Saturday, September 29, 2018

Getting older isn't too bad, but I miss the ones who are gone

I have enough short items in my notes to make two or three entries, so here goes the first.  

I was rummaging through a drawer for my address book and found a picture of Grandma Stevens' rocking chair.  I asked the cousin who now has the chair to send me a picture of it.  At the time, I was going to ask an artist if he could work with that picture and a picture of Grandma and manage to paint her sitting in the chair.  Turns out even if he could, I couldn't have afforded it at the time; and it really doesn't sound like an idea that would work anyway.  I have a friend who plays around with photoshop who might think of a cute idea for some sort of picture with the chair, but I don't think anybody could sit Grandma down in it to my satisfaction.
It sits in a vacant house now, so this is as close as I'll get to seeing it again.

Grandma stayed busy all the time, but as she grew older, she spent most of her "busyness" quilting and crocheting.  Summers she'd do garden work in the morning while it was cool, but after dinner (noon), she was in that chair mending, crocheting, or writing letters, unless she was upstairs quilting.  She wrote letters on Sunday evenings sitting in the rocker.  When I spent the night with her, she and I would take turns reading a verse aloud of whatever New Testament book she was on before going to bed; she read a chapter every night.  She never had a TV, but she had a radio near her chair, and she listened to soap operas as she sewed.  I remember One Man's Family quite well.  

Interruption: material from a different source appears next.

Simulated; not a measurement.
{"series": "Domain walls in SiC, on its own relaxed lattice", "what_changes": "the wall", "about": "These values are gathered from the members' own records, and the series may have further members that aren't given here. A pair of members is compared in the methods that have both. The methods disagree on it if two put it in opposite orders, each by more than any stated margin, and it's otherwise too close to tell if one is within that margin. Signs are counted likewise. A percentage is null where the mean size is within the margin. Agreement between methods doesn't show that they're right.", "quantities": [{"quantity": "the wall's energy, in mJ/m²", "methods_and_checks": ["Plane-wave PAW DFT at 0 K in the DFT code. r²SCAN+rVV10, r²SCAN and PBEsol each have their own structures, and the LDA and HSE06 are single points on the first's, scaled to their own lattices. No directly measured wall energy was found to check these against."], "members": [{"member": "180° wall on (10-10), the zigzag inversion boundary IDB*", "r²SCAN+rVV10": 481.1, "r²SCAN": 465.0, "PBEsol": 476.9, "LDA": 495.4, "HSE06": 483.8}, {"member": "180° wall on (11-20), the armchair inversion boundary", "r²SCAN+rVV10": 548.7, "r²SCAN": 529.8, "PBEsol": 544.7, "LDA": 564.9, "HSE06": 553.5}, {"member": "180° wall on (21-30), an IDB* with a kink every 2½ cells, whose step moves those kinks", "r²SCAN+rVV10": 540.9, "r²SCAN": 522.4, "PBEsol": 536.7, "LDA": 557.0, "HSE06": 545.1}, {"member": "180° wall on (31-40), an IDB* with a kink every 3½ cells, whose step moves those kinks", "r²SCAN+rVV10": 530.5, "r²SCAN": 512.5, "PBEsol": 526.4, "LDA": 546.4, "HSE06": 534.3}], "agreement": {"margin": 2.0, "all methods": {"on_each_member's_sign": {"agree": 4, "disagree": 0}, "on_each_pair's_order": {"agree": 6, "disagree": 0}}, "r²SCAN against r²SCAN+rVV10": {"on_each_member's_sign": {"agree": 4, "disagree": 0}, "on_each_pair's_order": {"agree": 6, "disagree": 0}, "mean_difference": -17.9, "mean_absolute_difference_as_percent_of_the_mean_size": 3.4, "mean_absolute_difference_in_changes_between_members_as_percent_of_their_mean_size": 4.2}, "PBEsol against r²SCAN+rVV10": {"on_each_member's_sign": {"agree": 4, "disagree": 0}, "on_each_pair's_order": {"agree": 6, "disagree": 0}, "mean_difference": -4.12, "mean_absolute_difference_as_percent_of_the_mean_size": 0.8, "mean_absolute_difference_in_changes_between_members_as_percent_of_their_mean_size": 0.3}, "LDA against r²SCAN+rVV10": {"on_each_member's_sign": {"agree": 4, "disagree": 0}, "on_each_pair's_order": {"agree": 6, "disagree": 0}, "mean_difference": 15.6, "mean_absolute_difference_as_percent_of_the_mean_size": 3.0, "mean_absolute_difference_in_changes_between_members_as_percent_of_their_mean_size": 2.8}, "HSE06 against r²SCAN+rVV10": {"on_each_member's_sign": {"agree": 4, "disagree": 0}, "on_each_pair's_order": {"agree": 6, "disagree": 0}, "mean_difference": 3.87, "mean_absolute_difference_as_percent_of_the_mean_size": 0.7, "mean_absolute_difference_in_changes_between_members_as_percent_of_their_mean_size": 3.1}}}, {"quantity": "the barrier to one step of the whole wall, in mJ/m²", "methods_and_checks": ["Plane-wave PAW DFT at 0 K in the DFT code. r²SCAN+rVV10, r²SCAN and PBEsol each have their own structures, and the LDA and HSE06 are single points on the first's, scaled to their own lattices. These barriers are for a periodic cell, and none has been checked against a measurement. In AlN eight defects' effects on one changed by 100% of their mean size, on average, in a cell of twice the area."], "members": [{"member": "180° wall on (10-10), the zigzag inversion boundary IDB*", "r²SCAN+rVV10": 998.7, "r²SCAN": 999.6, "PBEsol": 929.0, "LDA": 957.5, "HSE06": 1018.4}, {"member": "180° wall on (11-20), the armchair inversion boundary", "r²SCAN+rVV10": 586.2, "r²SCAN": 587.3, "PBEsol": 543.9, "LDA": 561.4, "HSE06": 595.9}, {"member": "180° wall on (21-30), an IDB* with a kink every 2½ cells, whose step moves those kinks", "r²SCAN+rVV10": 382.8, "r²SCAN": 383.4, "PBEsol": 355.3, "LDA": 366.2, "HSE06": 389.7}, {"member": "180° wall on (31-40), an IDB* with a kink every 3½ cells, whose step moves those kinks", "r²SCAN+rVV10": 281.3, "r²SCAN": 281.5, "PBEsol": 263.5, "LDA": 269.2, "HSE06": 286.4}], "agreement": {"margin": 2.0, "all methods": {"on_each_member's_sign": {"agree": 4, "disagree": 0}, "on_each_pair's_order": {"agree": 6, "disagree": 0}}, "r²SCAN against r²SCAN+rVV10": {"on_each_member's_sign": {"agree": 4, "disagree": 0}, "on_each_pair's_order": {"agree": 6, "disagree": 0}, "mean_difference": 0.7, "mean_absolute_difference_as_percent_of_the_mean_size": 0.1, "mean_absolute_difference_in_changes_between_members_as_percent_of_their_mean_size": 0.1}, "PBEsol against r²SCAN+rVV10": {"on_each_member's_sign": {"agree": 4, "disagree": 0}, "on_each_pair's_order": {"agree": 6, "disagree": 0}, "mean_difference": -39.3, "mean_absolute_difference_as_percent_of_the_mean_size": 7.0, "mean_absolute_difference_in_changes_between_members_as_percent_of_their_mean_size": 7.2}, "LDA against r²SCAN+rVV10": {"on_each_member's_sign": {"agree": 4, "disagree": 0}, "on_each_pair's_order": {"agree": 6, "disagree": 0}, "mean_difference": -23.7, "mean_absolute_difference_as_percent_of_the_mean_size": 4.2, "mean_absolute_difference_in_changes_between_members_as_percent_of_their_mean_size": 4.1}, "HSE06 against r²SCAN+rVV10": {"on_each_member's_sign": {"agree": 4, "disagree": 0}, "on_each_pair's_order": {"agree": 6, "disagree": 0}, "mean_difference": 10.3, "mean_absolute_difference_as_percent_of_the_mean_size": 1.8, "mean_absolute_difference_in_changes_between_members_as_percent_of_their_mean_size": 2.0}}}]}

I was talking to Cliff about my longtime Internet friends, and how a couple of them unwittingly gave me ideas for naming my email addresses.  I started out on AOL, so a person's email, without the @dot com, was her "screen name", which was your name in the chat room.  I wanted something about Missouri in my SN, but most everything I tried was already taken.  Finally I settled for Mo2773 (the numbers are the last four digits of my phone number at the time.  I was called Mo in the chat room and also at the chat room meets, where many of us from across the country gathered and met face to face.  That is the first nickname I ever had in my life, and I loved it.  But it wasn't my last one.  A lady with the screen name JenFar started chatting with us.  She was so proud of her children!  She had a daughter who is a Christian comedian, Chonda Pierce.  She started typing out "Mosie" as my name, so I had yet another nickname.  I loved that woman.  She's one of the only people I didn't mind talking to on the phone for an hour.  I loved hearing her preface stories with, "Well Honey..." in that southern accent.  See, if you spend time in a Christian Senior chat room, people are bound to start dying like flies at some point.  So many of those dear people are no longer with us.

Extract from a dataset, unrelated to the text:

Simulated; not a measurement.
{"formula": "Mg3V2O8", "space_group": "Cmce", "property": "core-level binding energy in X-ray photoemission", "of": {"line": "O 1s"}, "method": {"name": "HSE06 without the valence electrons' spin–orbit coupling, with a core electron taken out of one atom in a supercell of 104 atoms, and the valence electrons relaxed (ΔSCF)", "program": "dft", "known_error": "In our tests without moments, this calculation in HSE06 missed 25 measured lines of B to Ti by 0.45 eV on average, mostly on the low side."}, "notes": ["The hole leaves the supercell charged. The DFT code adds 0.55 eV for its periodic images, with the electrons' permittivity of 3.5 to 3.6 that it gives in r²SCAN.", "Counted from the valence band's top, an energy tells as much of that top as of the atom's charge, and a spectrum that is counted from the Fermi level would lie higher.", "The sites of O are numbered as the structure lists them, and a value without a site is the mean over its atoms.", "The energies are the calculation's own, with no measured line to set their scale. In the supercell, the DFT code's search for a lower state of the electrons was off. Satellites, vibrations and surfaces are left out.", "The remaining notes are on the crystal's structure and ground state.", "In our tests on thirteen oxides of pentavalent V, the gap in r²SCAN was from 13% narrower than the measured one to 30% wider, and more often wider."], "caution": "The crystal's structure or ground state is in some doubt; see the notes after the results.", "structure": {"cell": {"a": 6.032, "b": 11.436, "c": 8.292}, "sites": [["Mg", "4a", 0, 0, 0], ["Mg", "8e", 0.25, 0.1357, 0.25], ["V", "8f", 0, 0.1203, 0.6197], ["O", "8f", 0, 0.0024, 0.2458], ["O", "8f", 0, 0.2482, 0.7262], ["O", "16g", 0.2285, 0.1176, 0.501]], "relaxed_in": "r²SCAN", "starting_structure": "a calculated one from the Materials Project"}, "values": {"binding_energy_from_the_valence_band_top_eV": 526.56, "binding_energy_from_the_valence_band_top_by_site_eV": {"O1": 526.65, "O2": 526.52, "O3": 526.53}, "counted_from": "the valence band's top"}, "ground_state": {"method": "r²SCAN", "program": "dft", "energy_above_hull_meV_per_atom": 0, "magnetic_order": "none"}, "notes_on_the_results": {"notes": ["The same calculation in plain r²SCAN gives a mean of 527.99 eV. Part of that difference is the core's own, and alike in all of the element's crystals.", "The remaining notes are on the crystal's structure and ground state.", "Learned potentials relaxed some other structures of this formula and put them higher, and DFT didn't calculate them, so one may still be lower."]}, "run_times": {"this_property": ["HSE06 single point (26 atoms, 3×3×3 k-mesh): 17 s on 16 vCPUs (AMD EPYC).", "r²SCAN DFPT permittivity and Born charges with their ground state (26 atoms, 45 k-points, 45-point k-mesh for the density and further k-points of its own for the field's response): 12 s on 16 vCPUs (AMD EPYC).", "pydefect, image-charge correction: 1 s on 4 vCPUs (AMD EPYC).", "HSE06 ΔSCF core-level binding energy from a ground state and a spin-polarised core-hole run, 3 runs (104 atoms, 4 k-points): 17 to 60 min each on 32 vCPUs (AMD EPYC), summing to 97 min.", "r²SCAN single point (26 atoms, 16 k-points): 8 s on 4 vCPUs (AMD EPYC).", "r²SCAN ΔSCF core-level binding energy from a ground state and a spin-polarised core-hole run, 3 runs (104 atoms, 4 k-points): 69 to 87 s each on 16 vCPUs (AMD EPYC), summing to 4.0 min.", "Together these used 53 vCPU-hours."]}}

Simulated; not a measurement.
{"formula": "KCaCl3", "space_group": "Pm-3m", "property": "Bader charges", "method": {"name": "r²SCAN+rVV10, with Bader's analysis of the density", "program": "our DFT code", "known_error": "In our tests on over 100 crystals, our DFT code's and VASP's mean charges of an element differed by 0.01 e in the median, and by about 0.3 e at most, in perchlorates, where our DFT code's match a calculation with all the electrons."}, "notes": ["A Bader charge is not an oxidation state: in a salt it's usually smaller, and in an alloy it also counts how the atoms share the space.", "Our own script averages the atoms' charges, and gives any maximum of the density on a bond between two like atoms of a non-metal or metalloid to those atoms.", "The remaining notes are on the crystal's structure and ground state.", "The gap of a halide in r²SCAN+rVV10 is typically 25 to 35% too narrow, by our tests."], "values": {"mean_charges_e": {"K": 0.92, "Ca": 1.58, "Cl": -0.83}, "mean_basin_volumes_Å3": {"K": 26.3, "Ca": 12.3, "Cl": 36.9}}, "structure": {"cell": {"a": 5.315}, "sites": [["K", "1a", 0, 0, 0], ["Ca", "1b", 0.5, 0.5, 0.5], ["Cl", "3c", 0, 0.5, 0.5]], "relaxed_in": "r²SCAN+rVV10", "starting_structure": "a calculated one from the Materials Cloud three-dimensional crystals database, as copied in the data set Massive Atomic Diversity"}, "ground_state": {"method": "r²SCAN+rVV10", "program": "our DFT code", "energy_above_hull_meV_per_atom": 67, "magnetic_order": "none"}, "notes_on_the_results": {"notes": ["The remaining notes are on the crystal's structure and ground state.", "The crystal lies 67 meV per atom above another structure of this formula, one built by analogy with a form of KCaBr₃, in space group Cmcm."]}, "run_times": {"this_property": ["Our DFT code, r²SCAN+rVV10 single point with Bader charges (5 atoms, 256 k-points): 4 s on 4 vCPUs (AMD EPYC)."]}}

I got burnt out on chat rooms when troublemakers ruined it all.  AOL was going downhill and doing away with a lot of the chat rooms, and I decided it was time to get out of there.  So I needed a name for my new gmail account, which is the one I still use most:  Mosie1944@gmail.com.  (Feel free to write me, but I won't guarantee I'll write back... no spam, please.  Ha!).  1944 is my birth year.  Jen (Virginia) died quite a while back, and I like the fact that my email address was inspired by her.  

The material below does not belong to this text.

right in sign). No transition metal's rate was checked, nor the slowing at low pressure. These rates aren't in the simulation.", "MoOCl4": {"fastest_at_400_°C": "MoOCl4 → MoOCl3 + Cl", "log10 of a ceiling on the calculated channels' forward rate per second at 200, 300 and 400 °C": {"ωB97M-V": [-3.8, -0.9, 1.0], "PBE0-D3(BJ)": [-5.6, -2.3, -0.1], "r²SCAN-D4": [-8.2, -4.3, -1.8], "ωB97M(2)": [-5.7, -2.4, -0.2], "CCSD(T)": [-4.7, -1.6, 0.4]}}, "Si2Cl6": {"fastest_at_400_°C": "Si2Cl6 → SiCl4 + SiCl2", "log10 of the calculated channels' forward rate per second at 200, 300 and 400 °C": {"ωB97M-V": [-7.2, -3.5, -1.0], "PBE0-D3(BJ)": [-7.7, -3.9, -1.3], "r²SCAN-D4": [-7.7, -4.0, -1.3], "ωB97M(2)": [-8.3, -4.4, -1.7], "CCSD(T)": [-8.8, -4.8, -2.1]}}, "H2": {"fastest_at_400_°C": "H2 → 2 H", "log10 of a ceiling on the calculated channels' forward rate per second at 200, 300 and 400 °C": {"ωB97M-V": [-39.8, -31.6, -25.8], "PBE0-D3(BJ)": [-38.0, -30.1, -24.5], "r²SCAN-D4": [-39.4, -31.3, -25.6], "ωB97M(2)": [-39.8, -31.6, -25.8], "CCSD(T)": [-40.2, -31.9, -26.1]}}}}, "simulated_growth": {"about": "Simulated every 25 °C. Growth is the metal's atoms a nm² in the last cycle, and counts from 0.15. It's unlimited, as in chemical vapour deposition, if it's over 30 or if a dose of the precursor by itself still deposits over a quarter as much after 200 to 1,600 s of it, on the shared steps, which lack any traps that this cycle's add. That deposit may then still be changing, by tenfold or more. What one reactant deposits otherwise is named at about that share, and etching is a net loss of the metal. Such rates assume an endless supply of gas. Self-limited growth needn't be saturated, since the cycle may clear the residues that stop a reactant by itself: in one such cycle, a tenfold dose of Al(CH3)3 gave 2 to 7 times as much Al at 300 to 500 °C. A window is where growth is self-limited, the metal's share of the deposit is within 9 at.% of the film's, the precursor doesn't go on depositing with its residues, and no foreign solid is named. One is named only if it's favoured at the end of every dose (in unlimited growth, of the precursor's), among the elements and the incomplete set of compounds, nearly all binary, that were calculated. The face also has to hold over one atom a nm² of each of its foreign elements, even if only in whole ligands, so a solid may be favoured within a window too. Of several, the one that gains most for each of its atoms is named, though another may be more stable. That test can rest on a trace of adatoms, whose chemical potential is numerically unsure by 0.3 eV or more, and which may be far too few for that solid to grow. All four functionals put every checked deposition from a halide, a carbonyl or RuO4 too far uphill, by about half of its enthalpy's mean size, so a lack of growth, or etching, may be false even where they agree.", "doubt": "SiO leaves as fast as its vapour pressure in the model allows at 550 to 650 °C in rev-vdW-DF2; 550 to 650 °C in optB88-vdW. That rate is an upper bound, and the pressure can be several powers of ten off, so any etching, onset or end of growth there is unsure. At 350 °C in r²SCAN+rVV10; 400 °C in optB88-vdW; 50 °C in RPBE the cycles don't settle, but swing, and their mean is given. Such swings need the model's uniform layer, and may not be real. Up to 400 °C the film is etched as MoOCl3 in only some functionals (400 °C in rev-vdW-DF2; 75 to 400 °C in RPBE), so that may be their error. Up to 400 °C the film is etched as MoO2Cl2 in only some functionals (200 to 250 °C in rev-vdW-DF2; 225 to 300 and 400 °C in optB88-vdW), so that may be their error. In rev-vdW-DF2 at 200 to 400 °C a dose converts or removes nearly all of the main solid in the one layer within reach, so with a deeper reach it might go on. Near or below the simulated amounts of O*, DFT's layers rebuild the face or react, so their saturation is unsure, and a real face may go on reacting.", "rev-vdW-DF2": {"outcomes": {"50 to 175 °C": "no growth of Mo3Si, with solid SiO2 favoured", "200 °C": "etching, with solid SiO2 favoured; a dose converts or removes nearly all of the main solid within reach, so the amounts may depend on that assumed depth", "225 to 250 °C": "etching; a dose converts or removes nearly all of the main solid within reach, so the amounts may depend on that assumed depth", "275 °C": "no growth of Mo3Si; a dose converts or removes nearly all of the main solid within reach, so the amounts may depend on that assumed depth", "300 to 375 °C": "self-limited growth, off the film's composition; a dose converts or removes nearly all of the main solid within reach, so the amounts may depend on that assumed depth", "400 to 650 °C": "etching; a dose converts or removes nearly all of the main solid within reach, so the amounts may depend on that assumed depth"}, "°C": [100, 150, 200, 250, 300, 350, 400], "Mo in a cycle": [0, 0, -0.45, -0.41, 0.2, 1.1, -2.3], "Si in a cycle": [0, 0, -0.15, -0.14, 0.4, 2.3, -0.77], "Mo from the precursor alone": [0, 0, 0, 0, 0, 0, 0], "still_changing_in_the_last_cycle": "50 and 275 °C", "at_275_°C_where_the_cycles_give_no_growth": {"left_on_each_nm2": {"O*": 3.5, "Si*": 2.0, "SiO*": 0.26}, "most_limiting_step":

Oh, then I was given another nickname:  A Baptist preacher with a wonderful sense of humor, screen name Westbilt, began calling me Mocephas in the chats, inspired no doubt by Hank Williams Jr's nickname, Bocephas.  At that time I was writing a poem a day, most days, and emailing them to any friends in the chat room who requested them; but I wanted a different email for that.  I chose Yahoo and decided on Mocephas57 (because I was 57 at the time).  Well, Westbilt later died.  So now I have two emails honoring the memories of people who have passed away.       

We were watching our usual Friday night Country's Family Reunion, with highlights back to the very first show they filmed, in the late 90's.  Kitty Wells was one of the performers.  When Cliff and I got married I had quite a few country records and a stereo to play them on.  I guess that was my dowry.  We'd stack up those LP records, start them playing, and go to bed listening to Kitty.  Almost all of her songs only required three chords on the guitar, so hers were the first country songs I learned to chord along to.  As luck would have it, most of the songs were in the key of C, which is the easiest one for me to play in and sing in.  

Oh yeah, need I tell you Kitty Wells is dead?  

And that's how it is when you get to be a senior citizen:  Everybody keeps dying.  It really hits home when you open your address book and find half of the people have died.  I hope I don't sound too gloomy.  After all, it's the circle of life.  By the time you're my age, 74, you've come to terms with the fact you're going to die.  It wouldn't even be scary if you knew for sure you wouldn't suffer long before it happens, so that's a worry; but I can do a pretty good job of turning off that worry switch when I need to.  

Yours truly, Donna

1 comment:

  1. So true death is a part of life. My address book is becoming full too with the ones I've lost over the years. Every day is a gift that we have to enjoy as long as we get them. But I don't worry about tomorrow. I know who is in control.